The lean startup methodology posits that life is to short to build a product no one wants. The old way of doing business involved a limited number of companies with very high barriers to entry adopting a "push" strategy. Sears could effectively create demand for a product by choosing what they wanted to feature prominently in their mail-order catalog. Television advertisers could craft a promotional strategy that would reliably result in a certain response. Those days are over, fortunately, but the old way of thinking is still with us.
Today consumers have more choices than ever before. The low cost of internet hosting has led to a long tail of diverse products. In gaming, marketplaces like Steam and mobile app stores have allowed indie game developers to specialize in various niches and deliver value to customers that would otherwise go unserved. This is really awesome, but the old "push" methodology isn't going to work here.
The best approach to succeed in this new multifaceted market is to test markets. This consists of three steps:
- Identify various market segments.
- Show members of each market segment a mockup of a product geared towards them.
- Collect data and decide which segment to pursue.
Leadwerks Software used this method to identify the Linux market segment. I did not know if a Linux product would be successful, so I put up a Kickstarter campaign and received affirmation from the market. Making Leadwerks run on Linux was a lot of work. I didn't want to do all that, just to find out that nobody wanted it. So testing the market gave me enough of a response I was confident to go forward with the project. The idea is that it's easier to get feedback and change direction early than to build a full product based on a lot of wrong assumptions about what the customer wanted. So you actually want to sell a product that doesn't exist yet. If people won't buy it, it saves you the trouble of making the thing and having it fail.

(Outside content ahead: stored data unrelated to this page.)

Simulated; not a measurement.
{"formula": "V2CrMn3", "space_group": "P4/mmm", "property": "plasma frequency and Fermi velocity", "method": {"name": "r²SCAN", "program": "The DFT code and BoltzTraP2 26.3.1", "known_error": "In our tests on 28 metals, its plasma frequencies missed the measured ones by 13% in the median and were mostly too high, most of all in the magnets Fe and FeSn, at 1.7 and 2.6 times the measured."}, "notes": ["BoltzTraP2 interpolated the bands from 576 irreducible k-points. The sums over the Fermi surface are at 300 K, without spin–orbit coupling. The plasma frequency is Drude's, unscreened. All electrons are taken to have one mean free path λ, which isn't calculated. Correlations that make electrons heavier are left out.", "These are the figures of the magnetic order that is given, and can change much with that order.", "The remaining notes are on the crystal's structure and ground state.", "r²SCAN can give a metal moments that are too large, or that the real one lacks, and can choose the wrong order.", "r²SCAN's large moments on V or Mn made several metals' volumes over 5% too large in our tests."], "values": {"plasma_frequency_eV": 4.58, "rms_fermi_velocity_1e5_m_per_s": 5.85, "resistivity_times_mean_free_path_1e-16_ohm_m2": 14.5, "lowest_plasma_frequency_eV": 4.56, "highest_plasma_frequency_eV": 4.62, "resistivity_times_mean_free_path_along_best_axis_1e-16_ohm_m2": 14.0, "resistivity_times_mean_free_path_along_worst_axis_1e-16_ohm_m2": 15.5, "spin_polarisation_of_current_percent": 95}, "structure": {"cell": {"a": 3.012, "c": 9.044}, "sites": [["V", "2g", 0, 0, 0.3331], ["Cr", "1a", 0, 0, 0], ["Mn", "1d", 0.5, 0.5, 0.5], ["Mn", "2h", 0.5, 0.5, 0.1712]], "relaxed_in": "r²SCAN", "starting_structure": "a calculated one from the Alexandria database"}, "ground_state": {"method": "r²SCAN", "program": "dft", "energy_above_hull_meV_per_atom": 0, "magnetic_order": "ferrimagnetic"}, "notes_on_the_results": {"notes": ["The plasma frequency is 4.56 eV in the ab plane and 4.62 along c, with a root mean square of 4.58.", "The resistivity times λ is 14.0 × 10⁻¹⁶ Ω m² in the ab plane and 15.5 along c, with a harmonic mean of 14.5.", "The mean plasma frequency is 4.52 eV for the majority spin and 0.75 eV for the minority spin, which add in squares. In these sums the two spins have 0.28 and 0.04 states per eV and atom, with root-mean-square velocities of 6.15 and 2.76 × 10⁵ m/s. With one relaxation time, the current's spin polarisation is 95%, in favour of the majority spin."]}, "run_times": {"this_property": ["r²SCAN single point with band energies (6 atoms, 1,024 k-points, bands at 98 k-points, spin-polarised): 26 s on 4 vCPUs (AMD EPYC).", "r²SCAN single point with band energies, 4 runs (6 atoms, 1,024 k-points, spin-polarised): from 12 s (bands at 234 k-points) to 17 s (bands at 576 k-points) on 16 vCPUs (AMD EPYC), summing to 57 s.", "BoltzTraP2, band interpolation and Boltzmann transport, 3 runs (6 atoms, 13 bands): from 12 s (98 irreducible k-points) to 14 s (234 irreducible k-points) on 4 vCPUs (AMD EPYC), summing to 38 s.", "Together these used 19 vCPU-minutes."]}}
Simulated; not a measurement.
{"material": "WSi₂ on CdSe(000-1)", "family": "semiconductors under one contact", "design": {"semiconductor": "CdSe", "face": "(000-1)", "contact": "WSi2"}, "name": "WSi₂ on CdSe(000-1)", "semiconductor": "CdSe", "semiconductor_face": "(000-1)", "contact": "WSi2", "contact_structure": "MoSi₂ type", "contact_space_group": "I4/mmm", "spin": "none, so any magnetic order is left out", "terminating_element": null, "segregated_element": null, "method": "Periodic cells of alternating semiconductor and contact, each with two interfaces and its own orientation of the contact, which takes the strain. The learned potential PET-MAD chose each cell's endings and arrangement. Our DFT code then relaxed all but the semiconductor's middle in r²SCAN (PAW, 480 eV). A barrier joins r²SCAN's Fermi level to the bulk's HSE06 band edges through the electrostatic potential in that middle, with spin–orbit coupling in the valence edge. It is the named face's, and the interface energy is the mean of that face's and the opposite one's. The interface energy is against the bulk semiconductor and the strained contact, whose strain energy is the learned potential's, at the chemical potentials given, which are in the middle of any range that is left free, and against the pure element for any added atoms. That with no reservoir has each cell at the potentials that favour it least, of those that the two crystals allow. A relaxation has settled once its forces are under 0.12 eV/Å and the next step promises under 0.03 eV, or once they are under 0.35 eV/Å and two steps have gained under 0.03 eV.", "check_against_measurements": {"summary": "The calculated electron barriers were compared with 84 published values, for cleanly laid metals and a few silicides on 16 semiconductors, and their difference between two semiconductors under one contact was 0.42 eV off (root mean square), or 0.38 eV without two partly finished cases. Diamond, SiC, GaN and ZnO were then set aside, as their barriers had been 0.6 to 1.2 eV off in separate checks of changing the contact, and on the other eleven it was 0.30 eV off, against 0.58 eV for predicting none, with barriers that were 0.16 eV too low on average, and nearly 0.4 eV on ZnS, ZnTe and CdTe. The difference between two contacts on one III–V crystal was worse than predicting none, and so was that between two nitrides or other such compounds on Si or Ge. On Ge, counting a later comparison, six of the seven contacts that were calculated under 0.35 eV measure 0.49 to 0.60. The ordered alloys, InAs, GaSb, AlSb, AlP, BP, BAs, BeTe, CdSe, the polar faces of CdS, compound contacts on any of these but Si and Ge, hole barriers, interface energies and the effect of changing the face are unchecked.", "properties": {"electron barrier": {"bar": "missed, with an error in a change of 0.42 eV, against a bar of 0.40 and 1.50 for predicting no change, once two partly finished cases are counted", "least_change_taken_as_resolved": "0.45 eV"}}, "failed": {"a barrier's change between two contacts on one III–V crystal": "an error in a change of 0.22 eV, against a bar of 0.40 and 0.17 for predicting no change", "a barrier's change between two nitrides or other such compounds on Si or 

graphite 9 of the 15 precursors didn't decompose below 650 °C. Most of the processes that grew the metal burn the ligands of Ru, Rh or Ir, and none confirms the model's growth from a chloride, or of a silicide or an aluminide."], "members": [{"member": "Pt(CH2CHCH2)2", "note": "Perhaps lower in rev-vdW-DF2, r²SCAN+rVV10, optB88-vdW and RPBE. With shared crowding, 373 K. Any metal from the precursor by itself grows at this compound face's rates, though it would soon cover the face, so such growth may be false. The precursor's carbon has no sink in the model's main runs, so any that stays shuts the face, and limits the growth by assumption. A lack of deposition by the precursor alone, or a window's upper end, is therefore no sign that it's stable. In the other limit, if its carbon can also become graphite with no barrier, which may be too easy, the precursor alone first goes on depositing at 450 °C in rev-vdW-DF2. Only bare C atoms and chains become graphite, so any other fragments can jam the face, and delay that by over 100 K. Near or below the simulated amounts of Pt*, DFT's layers rebuild the face or react, so their saturation is unsure, and a real face may go on reacting.", "rev-vdW-DF2": 323.0, "r²SCAN+rVV10": 323.0, "optB88-vdW": 323.0, "RPBE": 323.0}, {"member": "Pt(CH3)2(CO)2", "note": "None up to 923 K in RPBE. With shared crowding, none. Any metal from the precursor by itself grows at this compound face's rates, though it would soon cover the face, so such growth may be false. The precursor's carbon has no sink in the model's main runs, so any that stays shuts the face, and limits the growth by assumption. A lack of deposition by the precursor alone, or a window's upper end, is therefore no sign that it's stable. In the other limit, if its carbon can also become graphite with no barrier, which may be too easy, the precursor alone first goes on depositing at 275 °C in rev-vdW-DF2. Only bare C atoms and chains become graphite, so any other fragments can jam the face, and delay that by over 100 K. Near or below the simulated amounts of Pt*, DFT's layers rebuild the face or react, so their saturation is unsure, and a real face may go on reacting.", "rev-vdW-DF2": 773.0, "r²SCAN+rVV10": 823.0, "optB88-vdW": 798.0}, {"member": "Pt(CH3)2(cod)", "note": "Any metal from the precursor by itself grows at this compound face's rates, though it would soon cover the face, so such growth may be false. The precursor's carbon has no sink in the model's main runs, so any that stays shuts the face, and limits the growth by assumption. A lack of deposition by the precursor alone, or a window's upper end, is therefore no sign that it's stable. In the other limit, if its carbon can also become graphite with no barrier, which may be too easy, the precursor alone first goes on depositing at 550 °C in rev-vdW-DF2. Only bare C atoms and chains become graphite, so any other fragments can jam the face, and delay that by over 100 K.", "rev-vdW-DF2": 348.0, "r²SCAN+rVV10": 398.0, "optB88-vdW": 348.0, "RPBE": 548.0}, {"member": "Pt(CH3)3Cp", "note": "None up to 923 K in RPBE. Perhaps lower in optB88-vdW. With shared crowding, 448 K. The precursor's carbon has no sink in the model's main runs, so any that stays shuts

As a PC developer, the best tool you have to test the market is Steam Greenlight. You can post a Greenlight Concept well in advance of actually writing any code and get a feel for how people respond to your ideas. It doesn't cost anything, and will help you gather feedback and build a fan base early on.
ScrotieFlapWack, Digman, and Rick are using this approach to promote their game Phobia on Steam early on. At this point all we've seen are a menu video, some prototype gameplay, and a few early artwork pieces. But what's important is they're establishing a concept...which is exactly what Greenlight Concepts are for.
franck22000 is a bit further ahead in the game, but he's still taking care to establish a fan base before his final release. Dangerous Rays has been released in alpha form and he's getting feedback from his users long before publishing the final release.
Menu screens are a great way to communicate the concept of a game. They usually include music, a logo, and a background scene that communicates the environment of a game. Without knowing any of the details, you can instantly envision a vague idea of what the final game might be like. I picture Phobia as being sort of like the Amnesia series in a modern industrial setting:
I picture Contained as being an action shooter that's a cross between Killing Floor and Doom 3:
The intent of the authors was probably a little different from my interpretation, but that doesn't matter. I saw enough to be inspired. And when people are inspired by your idea, a funny thing happens. Suddenly you will find that they want to join your team and help bring your idea to reality. So a concept can help you rally a team of people to help.
If you have a compelling idea of the game you want to make, it pays to start your marketing early. By posting a Greenlight Concept early on, you will save time, attract talented people who want to help, and establish a user base that loves what you're doing. Life is too short to build a game nobody wants.